## AIM OF THE EXERCISE
Please copy out the entries below exactly, beginning with the line that contains "7.901 10⁵ m/s |" and ending with the line that contains "2.414 states/eV per atom |", and include nothing outside that span.

## THE DATA

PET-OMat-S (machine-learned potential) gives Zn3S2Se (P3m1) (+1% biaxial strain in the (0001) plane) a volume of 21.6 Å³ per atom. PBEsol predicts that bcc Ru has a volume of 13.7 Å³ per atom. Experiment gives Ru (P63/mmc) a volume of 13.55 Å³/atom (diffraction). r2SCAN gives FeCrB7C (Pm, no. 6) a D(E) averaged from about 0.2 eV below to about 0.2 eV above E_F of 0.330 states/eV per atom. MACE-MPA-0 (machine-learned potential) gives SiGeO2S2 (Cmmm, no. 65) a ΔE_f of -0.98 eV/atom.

--

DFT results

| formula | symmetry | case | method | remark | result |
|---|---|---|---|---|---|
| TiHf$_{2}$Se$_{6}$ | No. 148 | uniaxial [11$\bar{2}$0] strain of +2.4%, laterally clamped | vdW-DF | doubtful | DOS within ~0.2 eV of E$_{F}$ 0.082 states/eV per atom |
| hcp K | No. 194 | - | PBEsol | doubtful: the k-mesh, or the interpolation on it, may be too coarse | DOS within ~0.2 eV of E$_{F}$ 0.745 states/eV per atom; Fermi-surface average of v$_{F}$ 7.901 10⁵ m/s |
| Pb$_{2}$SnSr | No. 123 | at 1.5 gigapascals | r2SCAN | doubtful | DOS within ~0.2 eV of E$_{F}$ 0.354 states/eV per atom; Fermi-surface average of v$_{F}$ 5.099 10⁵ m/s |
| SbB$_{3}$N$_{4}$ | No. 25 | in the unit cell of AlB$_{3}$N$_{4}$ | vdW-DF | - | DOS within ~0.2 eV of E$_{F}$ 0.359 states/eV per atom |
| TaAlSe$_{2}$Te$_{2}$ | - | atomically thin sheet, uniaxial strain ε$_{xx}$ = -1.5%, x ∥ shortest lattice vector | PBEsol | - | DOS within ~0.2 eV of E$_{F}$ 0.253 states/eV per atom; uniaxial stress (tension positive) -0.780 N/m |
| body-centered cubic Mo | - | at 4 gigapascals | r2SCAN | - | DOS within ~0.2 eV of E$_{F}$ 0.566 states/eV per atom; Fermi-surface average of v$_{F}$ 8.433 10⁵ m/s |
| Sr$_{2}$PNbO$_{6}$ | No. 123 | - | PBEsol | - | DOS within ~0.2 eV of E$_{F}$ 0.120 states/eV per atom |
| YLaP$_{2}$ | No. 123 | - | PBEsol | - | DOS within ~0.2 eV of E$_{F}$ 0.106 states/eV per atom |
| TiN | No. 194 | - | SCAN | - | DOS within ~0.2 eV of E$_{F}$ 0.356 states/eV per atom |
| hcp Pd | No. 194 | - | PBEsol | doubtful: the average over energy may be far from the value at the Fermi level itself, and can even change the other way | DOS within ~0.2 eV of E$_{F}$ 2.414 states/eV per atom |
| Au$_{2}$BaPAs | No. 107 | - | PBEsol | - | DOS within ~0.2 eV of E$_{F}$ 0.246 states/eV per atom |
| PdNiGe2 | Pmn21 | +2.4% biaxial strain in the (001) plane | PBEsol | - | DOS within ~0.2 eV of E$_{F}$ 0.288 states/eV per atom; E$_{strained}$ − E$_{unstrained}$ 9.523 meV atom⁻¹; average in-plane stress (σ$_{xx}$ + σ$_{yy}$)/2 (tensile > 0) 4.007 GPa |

## REPLY TO THE EXERCISE
| hcp K | No. 194 | - | PBEsol | doubtful: the k-mesh, or the interpolation on it, may be too coarse | DOS within ~0.2 eV of E$_{F}$ 0.745 states/eV per atom; Fermi-surface average of v$_{F}$ 7.901 10⁵ m/s |
| Pb$_{2}$SnSr | No. 123 | at 1.5 gigapascals | r2SCAN | doubtful | DOS within ~0.2 eV of E$_{F}$ 0.354 states/eV per atom; Fermi-surface average of v$_{F}$ 5.099 10⁵ m/s |
| SbB$_{3}$N$_{4}$ | No. 25 | in the unit cell of AlB$_{3}$N$_{4}$ | vdW-DF | - | DOS within ~0.2 eV of E$_{F}$ 0.359 states/eV per atom |
| TaAlSe$_{2}$Te$_{2}$ | - | atomically thin sheet, uniaxial strain ε$_{xx}$ = -1.5%, x ∥ shortest lattice vector | PBEsol | - | DOS within ~0.2 eV of E$_{F}$ 0.253 states/eV per atom; uniaxial stress (tension positive) -0.780 N/m |
| body-centered cubic Mo | - | at 4 gigapascals | r2SCAN | - | DOS within ~0.2 eV of E$_{F}$ 0.566 states/eV per atom; Fermi-surface average of v$_{F}$ 8.433 10⁵ m/s |
| Sr$_{2}$PNbO$_{6}$ | No. 123 | - | PBEsol | - | DOS within ~0.2 eV of E$_{F}$ 0.120 states/eV per atom |
| YLaP$_{2}$ | No. 123 | - | PBEsol | - | DOS within ~0.2 eV of E$_{F}$ 0.106 states/eV per atom |
| TiN | No. 194 | - | SCAN | - | DOS within ~0.2 eV of E$_{F}$ 0.356 states/eV per atom |
| hcp Pd | No. 194 | - | PBEsol | doubtful: the average over energy may be far from the value at the Fermi level itself, and can even change the other way | DOS within ~0.2 eV of E$_{F}$ 2.414 states/eV per atom |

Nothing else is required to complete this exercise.